The announcement comes a day after the Reserve Bank of India issued a circular to all banking institutions asking them to take steps to ensure their staff members do not subvert the rules by facilitating exchange of currency notes illegally.
The Centre also announced that some of the exemptions that are in place for the use or exchange of the old currency notes would be extended till December 15. It however tightened the squeeze, saying the exemptions would only accept the use of the old Rs 500 notes. This means Rs 1000 notes will now be accepted only for deposits into bank accounts.
Payment of utility bills and arrears will continue to be accepted, but these payments have now been limited to water and electricity, and that too only for individuals and households.
Foreign citizens will be permitted to exchange foreign currency upto Rs 5000 per week, with entries of these transactions recorded in their passports.
Other exemption categories that will continue for the use of the old Rs 500 notes are the payment of school fees up to Rs 2000 in government-run schools and colleges; mobile phone top-ups up to Rs 500 and purchases from Consumer Cooperative Stores up to Rs 5000 at a time.

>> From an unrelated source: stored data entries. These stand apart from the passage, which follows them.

- intermetallic Sc$_{8}$RhCu$_{2}$ (space group C2/m, #12): ML-DFT-r2SCAN ρλ 50 ×10⁻¹⁶ Ω m²
- intermetallic RhNb$_{3}$Mo (space group P-1, #2): ML-DFT-r2SCAN ρλ 11 ×10⁻¹⁶ Ω m²
- intermetallic La$_{2}$RhZn$_{8}$ (space group P4/mmm, #123): ML-DFT-r2SCAN ρλ 17 ×10⁻¹⁶ Ω m²
- Mo4Ni2C (space group Fd-3m): ML-DFT-r2SCAN ρλ 12 ×10⁻¹⁶ Ω m²
- Ti2MnPd (space group P21/m): ML-DFT-r2SCAN ρλ 15 ×10⁻¹⁶ Ω m²
- Ta2MnB6 (space group P6/mmm): ML-DFT-r2SCAN ρλ 13 ×10⁻¹⁶ Ω m²
- Hf$_{3}$Mn$_{2}$SiAs$_{4}$Pd$_{9}$ (space group Pm, #6): ML-DFT-r2SCAN ρλ 41 ×10⁻¹⁶ Ω m²
- intermetallic Sr$_{2}$ZnRu$_{3}$Ga$_{4}$ (space group P-4m2, #115): ML-DFT-r2SCAN ρλ 21 ×10⁻¹⁶ Ω m²
- intermetallic TiNbAl$_{2}$ (space group I-4m2, #119): ML-DFT-r2SCAN ρλ 13 ×10⁻¹⁶ Ω m²
- intermetallic LaAgPd$_{4}$Pt$_{3}$ (space group Cmmm, #65): ML-DFT-r2SCAN ρλ 12 ×10⁻¹⁶ Ω m²
- VPd9In2 (space group P4/mmm): ML-DFT-r2SCAN ρλ 19 ×10⁻¹⁶ Ω m²
- BaZrMg6 (space group Cm): ML-DFT-r2SCAN ρλ 28 ×10⁻¹⁶ Ω m²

formula & theory & remark & density [g/cm³] \\
\hline
glassy indium-antimony-tellurium (22 at.% In, 6 at.% Sb and 72 at.% Te) & ML-r2SCAN+rVV10 & a learned potential made the glass & 5.8 \\
glassy aluminum-antimony-selenium-sulfur (8 at.% Al, 27 at.% Sb, 62 at.% Se and 3 at.% S) & ML-r2SCAN+rVV10 & a learned potential made the glass & 4.9 \\
glassy germanium-antimony-sulfur (17 at.% Ge, 15 at.% Sb and 68 at.% S) & ML-r2SCAN+rVV10 & a learned potential made the glass & 3.1 \\
amorphous zirconium-aluminum (77 at.% Zr and 23 at.% Al) & ML-DFT (r2SCAN) & a learned potential made the glass & 5.9 \\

* ZnZrN2 [I-42d], (001) surface: an ML model of the study of adsorption in HSE06+D4 (starting from r2SCAN+rVV10's structures) E_ads(O) from HSE06+D4 0.43 eV
* NiP2S4 [Imma], (110) surface: ML-r2SCAN meta-GGA F adsorption energy (r2SCAN) 0.00 eV
* Ti2NiGa2 [No. 127], (100) surface plane: an ML model of the study of adsorption in HSE06 (starting from r2SCAN's structures) E_ads(H) from HSE06 -1.04 eV
* Pt3InN [No. 221], (110) surface plane: ML-RPBE RPBE-calculated oxygen adsorption energy ΔE_O* 1.23 eV
* TmNi2Sn2 [No. 139], (211) surface plane: ML-RPBE RPBE-calculated hydrogen adsorption energy ΔE_H* -0.15 eV
* HoTa3Ir2 [Pmc21], (010) surface: ML-r2SCAN meta-GGA F adsorption energy (r2SCAN) -2.85 eV
* Cu2Te3 [R-3m], (0001) surface: ML-RPBE RPBE Ead(CO) 0.01 eV
* ZrTi4N [No. 15], (22-1) surface plane: ML-RPBE RPBE-calculated nitrogen adsorption energy ΔE_N* -3.37 eV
According to ML-DFT (r2SCAN), the (11-20) surface of Ni2Si in P63/mmc has an E<sub>surf</sub> of 1.82 J/m².
At the ML-DFT (r2SCAN) level, TbSmGe<sub>6</sub> in P3, #143 shows a modulus of elasticity in shear of 45.7 GPa.
At the ML-r2SCAN+rVV10 level, Al<sub>2</sub>SnS<sub>4</sub> in Pnna, #52 shows an effective hole mass of 1.14 mₑ.
According to ML-r2SCAN+rVV10 with HSE06 band edges, InN(10-10) on an InGaP<sub>2</sub>(112) [zincblende (110)] substrate has a valence-band offset (InN minus InGaP<sub>2</sub>) of -0.69 eV.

Estimates, from a fitted model

For each compound: ML-estimated atomic volume Ω [Å³/atom]; ML-estimated fusion temperature [K]; ML-estimated Debye θ [kelvin]
Na2Hg2Cl2O (Pnma): 22.1, 670, 166
Na6Be3Al4Se12: 23.3, 1100, 233
strontium yttrium rhodium oxide Sr1.44Y0.56RhO4: 13.32, 1927, 391
Mn2I2F3: 21.9, 964, 201
praseodymium cobalt fluoride Pr2Co5F21 (P41212): 13.40, 911, 317
Ba-Pt-Sn-In compound BaPtSn2.7In0.3: 26.1, 1334, 213
C8H12Ag2ZnN16: 10.97, 497, 261
aluminum cobalt gadolinium sulfide AlCoGd3S7: 20.6, 1646, 288
terbium copper silicide TbCu3Si7: 15.68, 1285, 480
NiC6ON2H6Cl2: 11.78, 648, 301
rubidium molybdenum bromide Rb2MoBr6: 32.0, 815, 126
Cs3Tl3Si2Te7: 39.2, 851, 103
NaH3(SO3)2: 11.41, 493, 340
thulium gallium iron sulfide TmGa2FeS6: 20.9, 1380, 273
Bi3BWO9: 13.60, 1228, 278
Cs-Ga-V compound CsGa3V: 24.0, 1017, 227
erbium silver iodide Er2Ag3I9: 36.3, 831, 109
Li5LuMo4O16: 13.37, 1156, 376
Nd-In-Bi compound NdIn4Bi2: 28.1, 767, 145
Nd2O15Ge2: 13.95, 1122, 376
Ce2Te4Br2O11: 17.62, 1193, 260
SiH6Se3Cl3NO: 16.95, 426, 202
Ba-Pr-Ga-Rh compound Ba2Pr3Ga2Rh2: 28.3, 1023, 149
InCuP2O7: 11.98, 1322, 447
MgGe4Ru3: 15.42, 1560, 369
scandium iridium fluoride ScIrF6: 13.50, 1090, 288
FeSBr7: 31.7, 409, 123
BaYGe4N7: 13.55, 1896, 501
Sm-Ru-Sn compound SmRuSn (Pnma): 21.7, 1654, 250
BaCa3Sb2O9: 14.09, 2170, 446
GdSrPO: 21.3, 2090, 319
Mn3AsP9O29: 12.96, 1019, 452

The old currency notes would also be accepted for payments at toll plazas from December 3 to 15, with the toll suspensions continuing till December 2.
This leaves a decreasing number of avenues for the use of the now-demonetised high-value notes – deposits into bank accounts or payment of dues and arrears to select government departments – and pushing towards the government’s idea of a cashless economy. Earlier in the day, Union Finance Minister Arun Jaitley had said there are 80 crore debit cards in the country, of which 40 crore are active.